Friday, January 13, 2012

Today Is Your Lucky Day



























"Experience is simply the name we give our mistakes," ~Oscar Wilde

When our girl Josephine was a baby, we thought it was hilarious when she would miss wildly in her repeated attempts to get her thumb into her mouth, poking herself in the eye, or losing track of it as her hand passed out of her vision. She cried in frustration sometimes, and sometimes we helped her get her thumb where she wanted it. What made us laugh was that she just kept trying, day after day, often making the same mistakes over and over. It was so human.

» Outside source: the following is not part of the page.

0.29 1.32 1.90; W -0.70 -0.85 2.16; W 0.66 2.52 0.40; N -0.36 2.35 -1.21; N -1.99 0.25 -2.00; W 2.29 0.64 1.56; N 1.33 -1.02 2.36; W 1.76 -2.19 0.85; N 2.89 -0.72 -0.02; N 0.20 -1.32 -2.84; W -2.90 -1.21 -0.08; N -2.66 -0.08 1.72; Si -2.02 1.97 -1.65; N -1.56 -2.74 -0.93; Si -0.94 -0.13 -3.31; N 2.56 2.40 0.06; W -1.13 -3.13 1.13; N 1.37 -2.97 -1.29"}, "host_atoms_displaced_over_1_Å_at_the_start": {}, "rise_in_the_cell's_pressure_on_insertion_GPa": 2.15, "estimated_change_at_a_relaxed_volume_eV": {"solution_energy": -0.09, "barrier": 0.08}, "at_the_top": {"neighbours": {"N": {"count": 2, "shortest_Å": 2.19, "mean_Å": 2.36}, "Si": {"count": 2, "shortest_Å": 2.25, "mean_Å": 2.54}, "W": {"count": 2, "shortest_Å": 2.6, "mean_Å": 3.02}}, "charge_e": -0.38, "volume_Å³": 19.5, "moment_μB": 0.0, "atoms_near": "N -1.52 1.53 0.40; Si -1.63 -0.64 -1.40; N 2.19 0.42 -1.17; W -0.41 1.63 1.99; N 1.51 1.53 1.69; N 1.75 -1.58 1.48; N -1.02 -2.26 -1.33; Si -1.18 -2.51 0.55; Si 1.85 -0.67 -2.41; Si -1.31 2.67 -0.95; N -3.13 -0.56 -0.46; N 1.91 -2.16 -1.54; N -0.24 2.38 -2.24; Si -3.20 1.16 -0.07; W 3.25 -1.09 0.18; Si 0.55 -3.13 -1.29; N -1.82 0.10 -2.95; N -0.77 0.43 3.42; W 1.39 -0.20 3.30"}, "moving_most_across_the_top": "the guest", "at_the_end": {"neighbours": {"N": {"count": 3, "shortest_Å": 2.13, "mean_Å": 2.26}, "Si": {"count": 2, "shortest_Å": 2.31, "mean_Å": 2.34}, "W": {"count": 1, "shortest_Å": 2.56, "mean_Å": 2.56}}, "charge_e": -0.45, "volume_Å³": 20.0, "moment_μB": 0.0}, "jump_Å": 2.69, "neighbours_left_behind": 6, "other_atoms_that_moved_over_1_Å": [], "band": [[0.0, 0.0], [0.5, 0.32], [1.2, 0.25], [1.3, 0.87], [1.5, 0.85], [2.0, 1.2], [2.4, 0.79], [2.7, 0.39]], "other_bands'_tops_eV": ["1.21", "1.52 (unfinished)", "1.55 (unfinished)", "1.59 (unfinished)", "1.59 (unfinished)"], "proposed_paths_that_gave_no_band": 1, "moved_with_spin": false, "rise_in_the_cell's_pressure_from_start_to_top_GPa": -1.32}}, {"cell": 2, "solution_energy_eV": {"r²SCAN": -0.35, "PBEsol": -0.21, "RPBE": 0.05}, "barrier_eV": {"r²SCAN": 1.71, "PBEsol": 1.46, "RPBE": 1.63}, "top_over_the_element_eV": {"r²SCAN": 1.36, "PBEsol": 1.25, "RPBE": 1.68}, "end_over_start_eV": {"r²SCAN": 1.55, "PBEsol": 1.26, "RPBE": 1.53}, "log10_of_the_hop's_rate_per_s": {"100 °C": {"r²SCAN": -10.2, "PBEsol": -6.8, "RPBE": -9.1, "spread": 3.4}, "400 °C": {"r²SCAN": 0.4, "PBEsol": 2.2, "RPBE": 0.9, "spread": 1.8}}, "in_r²SCAN": {"start's_distance_from_the_void_Å": 1.4, "at_the_start": {"neighbours": {"N": {"count": 1, "shortest_Å": 2.12, "mean_Å": 2.12}, "W": {"count": 5, "shortest_Å": 2.51, "mean_Å": 2.79}}, "charge_e": -0.3, "volume_Å³": 19.8, "moment_μB": 0.0, "atoms_near": "N -0.94 1.63 -0.96; W 2.08 1.36 -0.36; W 0.84 0.23 2.44; W 2.17 -1.30 0.80; W -0.23 -2.77 0.59; N -2.21 -1.87 0.44; N -0.06 2.03 2.14; N 0.67 -1.88 2.40; Si -2.63 1.36 -1.17; N 1.00 -0.75 -2.99; N -3.07 0.98 0.51; N 3.29 -0.27 -0.32; Si -0.09 2.52 -2.18; W -0.33 3.31 0.45; N 0.02 -3.12 -1.37; N 1.65 2.31 -2.09"}, "host_atoms_displaced_over_1_Å_at_the_start": {}, "rise_in_the_cell's_pressure_on_insertion_GPa": 0.51, "estimated_change_at_a_relaxed_volume_eV": {"solution_energy": 0.0, "barrier": 0.0}, "at_the_top": {"neighbours": {"N": {"count": 3, "shortest_Å": 2.02, "mean_Å": 2.26}, "W": {"count": 6, "shortest_Å": 2.58, "mean_Å": 2.86}}, "charge_e": -0.05, "volume_Å³": 17.8, "moment_μB": 0.0, "cell's_moment_μB": 0.4, "atoms_near": "N 1.10 0.79 1.50; N -2.01 -0.28 -0.98; N 0.16 0.41 -2.46; W 0.69 2.21 -1.14; W 1.88 -0.97 1.55; W -2.17 1.57 0.08; W -0.19 2.34 1.66; W 2.64 0.25 -1.29; Si -1.53 0.11 -2.65; Si -2.51 -1.92 -0.52; N 1.51 -2.94 0.94; W 2.87 1.70 0.86; N 0.49 -1.69 3.03; N -0.88 1.11 3.21; N 1.47 3.13 0.72; N -1.27 -3.14 -1.02"}, "moving_most_across_the_top": "the guest", "at_the_end": {"neighbours": {"N": {"count": 2, "shortest_Å": 1.95, "mean_Å": 2.06}, "W": {"count": 6, "shortest_Å": 2.49, "mean_Å": 2.84}}, "charge_e": -0.07, "volume_Å³": 17.1, "moment_μB": 0.0}, "jump_Å": 2.47, "neighbours_left_behind": 3, "other_atoms_that_moved_over_1_Å": [], "band": [[0.0, 0.0], [0.1, -0.02], [0.5, 0.3], [1.0, 1.0], [1.5, 1.25], [2.1, 1.73], [2.5, 1.57]], "band's_warnings": ["neb_end_point"], "other_bands'_tops_eV": ["1.90", "1.90", "2.15", "3.13 (unfinished)", "2.22 (unfinished)"], "moved_with_spin": false, "rise_in_the_cell's_pressure_from_start_to_top_GPa": -0.19}}, {"cell": 2, "doubts": ["Some of these results are doubtful; see the notes after them."], "solution_energy_eV": {"r²SCAN": 0.35, "PBEsol": 0.16, "RPBE": 0.42}, "barrier_eV": {"r²SCAN": 0.66, "PBEsol": 0.72, "RPBE": 0.69}, "top_over_the_element_eV": {"r²SCAN": 1.02, "PBEsol": 0.88, "RPBE": 1.11}, "end_over_start_eV": {"r²SCAN": 0.42, "PBEsol": 0.43, "RPBE": 0.55}, "log10_of_the_hop's_rate_per_s": {"100 °C": {"r²SCAN": 3.9, "PBEsol": 3.1, "RPBE": 3.5, "spread": 0.8}, "400 °C": {"r²SCAN": 8.2, "PBEsol": 7.7, "RPBE": 8.0, "spread": 0.5}}, "host_settled_by_eV": {"r²SCAN": 0.31}, "in_r²SCAN": {"start's_distance_from_the_void_Å": 1.7, "at_the_start": {"neighbours": {"N": {"count": 3, "shortest_Å": 1.99, "mean_Å": 2.19}, "Si": {"count": 1, "shortest_Å": 2.26, "mean_Å": 2.26}, "W": {"count": 6, "shortest_Å": 2.66, "mean_Å": 2.93}}, "charge_e": -0.16, "volume_Å³": 16.7, "moment_μB": 0.0, "atoms_near": "N 0.92 0.15 1.76; N -1.19 -0.37 -1.64; Si 0.66 2.16 -0.22; N -1.37 -1.67 1.31; W -1.43 1.62 -1.56; W -2.58 -0.06 0.83; W -0.79 1.18 2.39; W 0.53 -1.73 2.32; N 2.82 -0.58 -0.79; N 0.89 -2.24 -1.91; N 0.12 2.90 1.35; W -1.23 -2.14 -2.12; W 3.04 1.15 -0.09; N -3.05 1.35 -0.63"}, "host_atoms_displaced_over_1_Å_at_the_start": {}, "rise_in_the_cell's_pressure_on_insertion_GPa": 1.6, "estimated_change_at_a_relaxed_volume_eV": {"solution_energy": -0.13, "barrier": -0.02}, "at_the_top": {"neighbours": {"N": {"count": 3, "shortest_Å": 2.07, "mean_Å": 2.28}, "Si": {"count": 1, "shortest_Å": 2.29, "mean_Å": 2.29}, "W": {"count": 7, "shortest_Å": 2.67, "mean_Å": 3.14}}, "charge_e": null, "moment_μB": 0.0, "atoms_near": "N -0.05 0.39 2.03; N 1.98 -0.37 -1.03; Si -0.22 2.25 -0.39; N -2.01 -0.12 -1.47; W 2.25 1.39 -0.32; W -0.18 -1.65 2.17; N -2.05 -1.44 1.11; N 0.08 -2.01 -2.15; W -1.74 1.45 2.09; W -3.29 0.17 0.44; W 1.71 0.72 2.77; N 1.94 2.32 1.48; N -0.73 3.11 1.11; W 2.01 -2.22 -1.65; W -2.18 1.93 -1.84; W -2.03 -1.79 -2.24"}, "moving_most_across_the_top": "the guest", "at_the_end": {"neighbours": {"N": {"count": 1, "shortest_Å": 2.11, "mean_Å": 2.11}, "Si": {"count": 2, "shortest_Å": 2.34, "mean_Å": 2.64}, "W": {"count": 5, "shortest_Å": 2.56, "mean_Å": 2.75}}, "charge_e": -0.47, "volume_Å³": 18.1, "moment_μB": 0.0, "cell's_moment_μB": 0.5}, "jump_Å": 2.1, "neighbours_left_behind": 7, "other_atoms_that_moved_over_1_Å": ["N 1.0"], "band": [[0.0, 0.0], [0.1, 0.09], [0.4, 0.37], [0.9, 0.66], [1.3, 0.51], [1.5, 0.48], [1.6, 0.55], [1.6, 0.52], [1.6, 0.54], [2.0, 0.5], [2.1, 0.42]], "other_bands'_tops_eV": ["0.66", "1.06 (unfinished)", "1.18 (unfinished)", "1.35 (unfinished)", "1.68 (unfinished)", "1.82 (unfinished)"], "moved_with_spin": false, "rise_in_the_cell's_pressure_from_start_to_top_GPa": 0.14}, "notes_on_the_results": {"doubts": ["The host settled by 0.3 eV around this guest, so its cell is no longer quite the one that other guests met."]}}, {"cell": 3, "doubts": ["Some of these results are doubtful; see the notes after them."], "solution_energy_eV": {"r²SCAN": -1.03, "PBEsol": -1.4, "RPBE": -0.9}, "barrier_eV": {"r²SCAN": 1.4, "PBEsol": 1.67, "RPBE": 1.56}, "top_over_the_element_eV": {"r²SCAN": 0.37, "PBEsol": 0.27, "RPBE": 0.66}, "end_over_start_eV": {"r²SCAN": 1.04, "PBEsol": 1.37, "RPBE": 1.23}, "log10_of_the_hop's_rate_per_s": {"100 °C": {"r²SCAN": -6.0, "PBEsol": -9.6, "RPBE": -8.2, "spread": 3.6}, "400 °C": {"r²SCAN": 2.7, "PBEsol": 0.7, "RPBE": 1.5, "spread": 2.0}}, "host_settled_by_eV": {"r²SCAN": 0.56}, "in_r²SCAN": {"start's_distance_from_the_void_Å": 2.0, "at_the_start": {"neighbours": {"N": {"count": 2, "shortest_Å": 2.19, "mean_Å": 2.2}, "Si": {"count": 1, "shortest_Å": 2.42, "mean_Å": 2.42}, "W": {"count": 6, "shortest_Å": 2.61, "mean_Å": 2.79}}, "charge_e": -0.3, "volume_Å³": 17.2, "moment_μB": 0.0, "atoms_near": "N -2.10 0.41 -0.49; N 1.76 0.13 -1.32; Si -0.26 -0.84 2.25; W 2.02 -1.65 -0.14; W -0.48 -2.31 -1.16; W -1.83 1.37 1.33; W -2.34 -1.21 0.75; W 2.09 -0.27 2.18; Si 2.03 1.84 -1.43; W 0.96 2.48 1.57; N 1.10 2.87 -0.43; N -1.29 -3.06 0.77; N 2.80 1.60 1.38; W -0.92 3.45 -0.22"}, "host_atoms_displaced_over_1_Å_at_the_start": {"N": 1, "W": 1}, "rise_in_the_cell's_pressure_on_insertion_GPa": -0.35, "estimated_change_at_a_relaxed_volume_eV": {"solution_energy": 0.01, "barrier": -0.01}, "at_the_top": {"neighbours": {"N": {"count": 2, "shortest_Å": 2.0, "mean_Å": 2.25}, "Si": {"count": 2, "shortest_Å": 2.53, "mean_Å": 2.74}, "W": {"count": 3, "shortest_Å": 2.43, "mean_Å": 2.76}}, "charge_e": 0.08, "volume_Å³": 18.1, "moment_μB": 0.0, "cell's_moment_μB": 0.6, "atoms_near": "N 1.93 0.33 0.38; W -0.61 -2.19 0.87; N -0.94 -1.94 -1.27; Si -0.04 -0.09 2.53; N -2.26 0.59 1.33; N -1.99 0.80 -1.71; W 1.95 -1.44 1.58; Si 2.10 2.05 0.36; W 2.63 -0.90 -1.04; N 1.71 -0.59 -2.71; N 1.09 2.97 1.37; N -2.75 -2.03 0.87; W -3.52 -0.23 0.14; N -0.78 3.38 -0.65; W -2.49 -1.07 -2.32; N 1.85 2.85 -1.14"}, "moving_most_across_the_top": "the guest", "at_the_end": {"neighbours": {"N": {"count": 2, "shortest_Å": 2.04, "mean_Å": 2.05}, "W": {"count": 4, "shortest_Å": 2.39, "mean_Å": 2.8}}, "charge_e": 0.15, "volume_Å³": 18.3, "moment_μB": 0.0, "cell's_moment_μB": 0.4}, "jump_Å": 2.37, "neighbours_left_behind": 6, "other_atoms_that_moved_over_1_Å": ["Si 1.4"], "band": [[0.0, 0.0], [0.1, 0.02], [0.6, 0.52], [1.2, 0.89], [1.8, 1.46], [2.2, 1.2], [2.4, 1.1]], "other_bands'_tops_eV": ["1.46", "1.66", "1.59 (unfinished)", "2.79 (unfinished)", "2.82 (unfinished)"], "proposed_paths_that_gave_no_band": 1, "moved_with_spin": false, "rise_in_the_cell's_pressure_from_start_to_top_GPa": 0.31}, "notes_on_the_results": {"doubts": ["The host settled by 0.6 eV around this guest, so its cell is no longer quite the one that other guests met."]}}, {"cell": 3, "solution_energy_eV": {"r²SCAN": 1.6, "PBEsol": 1.41, "RPBE": 1.79}, "barrier_eV": {"r²SCAN": 0.78, "PBEsol": 0.75, "RPBE": 0.64}, "top_over_the_element_eV": {"r²SCAN": 2.38, "PBEsol": 2.16, "RPBE": 2.43}, "end_over_start_eV": {"r²SCAN": -1.29, "PBEsol": -1.09, "RPBE": -1.47}, "log10_of_the_hop's_rate_per_s": {"100 °C": {"r²SCAN": 2.4, "PBEsol": 2.8, "RPBE": 4.2, "spread": 1.8}, "400 °C": {"r²SCAN": 7.3, "PBEsol": 7.5, "RPBE": 8.3, "spread": 1.0}}, "in_r²SCAN": {"start's_distance_from_the_void_Å": 0.5, "at_the_start": {"neighbours": {"N": {"count": 4, "shortest_Å": 2.19, "mean_Å": 2.32}, "Si": {"count": 3, "shortest_Å": 2.81, "mean_Å": 2.82}, "W": {"count": 3, "shortest_Å": 2.81, "mean_Å": 2.87}}, "charge_e": 0.12, "volume_Å³": 16.8, "moment_μB": 0.0, "cell's_moment_μB": 0.4, "atoms_near": "N 1.18 -1.41 1.20; N -1.45 0.69 -1.53; N -1.00 1.70 1.39; N -0.69 -2.30 -0.44; Si 2.44 -1.39 -0.12; W 0.97 2.33 1.24; Si -0.38 0.20 -2.79; W 2.05 1.66 -1.03; Si -0.14 -2.59 1.13; N 0.29 2.84 -0.60; W -1.87 2.28 -0.21; N 2.62 1.23 0.98; N 2.76 -0.22 -1.40; Si 0.40 -2.56 -1.74; N 0.48 -1.28 -2.94; Si -1.32 0.89 2.85; N 0.96 1.31 -2.85; N -0.27 -0.37 3.30; Si 1.31 -1.00 2.93"}, "host_atoms_displaced_over_1_Å_at_the_start": {}, "rise_in_the_cell's_pressure_on_insertion_GPa": 0.52, "estimated_change_at_a_relaxed_volume_eV": {"solution_energy": 0.0, "barrier": -0.02}, "at_the_top": {"neighbours": {"N": {"count": 3, "shortest_Å": 2.06, "mean_Å": 2.19}, "Si": {"count": 3, "shortest_Å": 2.84, "mean_Å": 2.9}, "W": {"count": 3, "shortest_Å": 2.52, "mean_Å": 2.9}}, "charge_e": 0.28, "volume_Å³": 17.0, "moment_μB": 0.5, "cell's_moment_μB": 0.4, "moment's_size_in_each_method_μB": {"r²SCAN": 0.5, "PBEsol": 0.0, "RPBE": 0.0}, "atoms_near": "N -0.15 0.85 -1.87; N 0.49 1.72 1.17; N 0.68 -2.21 -0.61; W -0.47 2.43 -0.45; N -2.01 -1.70 -0.01; W -2.09 0.13 -1.77; Si 0.10 1.00 2.66; Si 1.27 -2.45 0.96; Si -1.00 -2.57 -1.05; N -1.36 0.09 2.67; N -0.08 -2.39 2.04; N 2.63 -1.37 1.04; Si 0.97 0.31 -3.04; N -1.16 -1.69 -2.51; N 1.16 -0.26 3.13; W -2.11 -1.89 1.95; N 1.69 2.93 -0.79"}, "moving_most_across_the_top": "the guest", "at_the_end": {"neighbours": {"N": {"count": 2, "shortest_Å": 2.16, "mean_Å": 2.24}, "Si": {"count": 1, "shortest_Å": 2.41, "mean_Å": 2.41}, "W": {"count": 6, "shortest_Å": 2.6, "mean_Å": 2.78}}, "charge_e": -0.38, "volume_Å³": 17.0, "moment_μB": 0.0}, "jump_Å": 3.13, "neighbours_left_behind": 9, "other_atoms_that_moved_over_1_Å": [], "band": [[0.0, 0.0], [0.7, 0.33], [1.4, 0.77], [2.1, 0.24], [2.9, -0.87], [3.1, -1.27], [3.1, -1.3]], "other_bands'_tops_eV": ["0.77", "0.77", "2.05 (unfinished)", "2.90 (unfinished)"], "moved_with_spin": false, "rise_in_the_cell's_pressure_from_start_to_top_GPa": 0.75}}], "run_times": ["a search for paths on the learned potential PET-MAD-S 1.6 (113 atoms): 4,796 s on 16 vCPUs (AMD EPYC).", "r²SCAN relaxations and elastic bands in our DFT code, for a guest in a void, 17 runs (113 atoms): 30 to 127 s each on one H200.", "searches for saddles and their ends with a learned potential, and not DFT, 7 runs (113 atoms): 83 to 181 s each on one shared H100.", "a search for paths on the learned potential PET-MAD-S 1.6, 4 runs (113 atoms): 1,306 to 3,270 s each on 4 vCPUs (AMD EPYC).", "searches for lower electronic states, and single points in r²SCAN, PBEsol and RPBE, in our DFT code, 10 runs (112 to 113 atoms): 36 to 133 s each on one H200.", "r²SCAN relaxation of an element's crystal in our DFT code (1 atoms): 9 s on 8 vCPUs (AMD EPYC).", "PBEsol relaxation of an element's crystal in our DFT code (1 atoms): 7 s on 8 vCPUs (AMD EPYC).", "RPBE relaxation of an element's crystal in our DFT code (1 atoms): 9 s on 8 vCPUs (AMD EPYC).", "searches for lower electronic states, and single points in r²SCAN, PBEsol and RPBE, in our DFT code (112 atoms): 33 s on one H100."]}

"Our greatest glory is not in never failing but in rising every time we fail." ~Confucius


Failure is a universal experience. From the moment we're born we fail and fail and fail until we succeed. That is the calculus of learning: 

f(ail)x + 1s(uccess) = s. 


At first when Josephine succeeded in getting her thumb in her mouth, it was purely because the law of averages dictated she would, but with repetition she began to tilt the odds in her favor until after a few weeks, she'd mastered this self-soothing skill. 


All real learning is built upon failure.

It's so tempting as teachers to save our students from failing. We see that adding that one last block will cause the tower to fall and surreptitiously reach out a hand to hold it up. Eventually he'll have to build that building that falls, why not let it be now? We fudge the die count in a board game so the child doesn't lose yet again. Eventually she will have to lose that game, why not let it be now? We try to catch them when they fall. Eventually she will take that fall, why not let it be now? We can't help ourselves as adults, sometimes we save them, but we also have to know that each time we do it, we're robbing them of experience, which as Wilde implies is another word for "mistake."


And Oscar Wilde knew about failure, having filed for bankruptcy, but he was in good company: Rembrandt, Mark Twain, Thomas Paine, Walt Disney (multiple times), Thomas Edison (multiple times), and even three of our presidents, Grant, Lincoln, and McKinley turned to the courts for bankruptcy protection. When a reporter asked Edison how it felt to have failed over a thousand times in his quest to invent the lightbulb, he famously answered, "I didn't fail a thousand times. The lightbulb was an invention with a thousand steps."

As human beings, we are not products of our successes any more that we are of our failures. I often tell the parents of my students that their job isn't to keep their kid from falling, but rather to to help them up when they do. Of course, we save them when we can, but each time we do we merely stave off the inevitable.


The tree of success grows in the soil of failure.

Everyone fails, and we might as well learn to laugh, not only because it's human, but because this time we might succeed.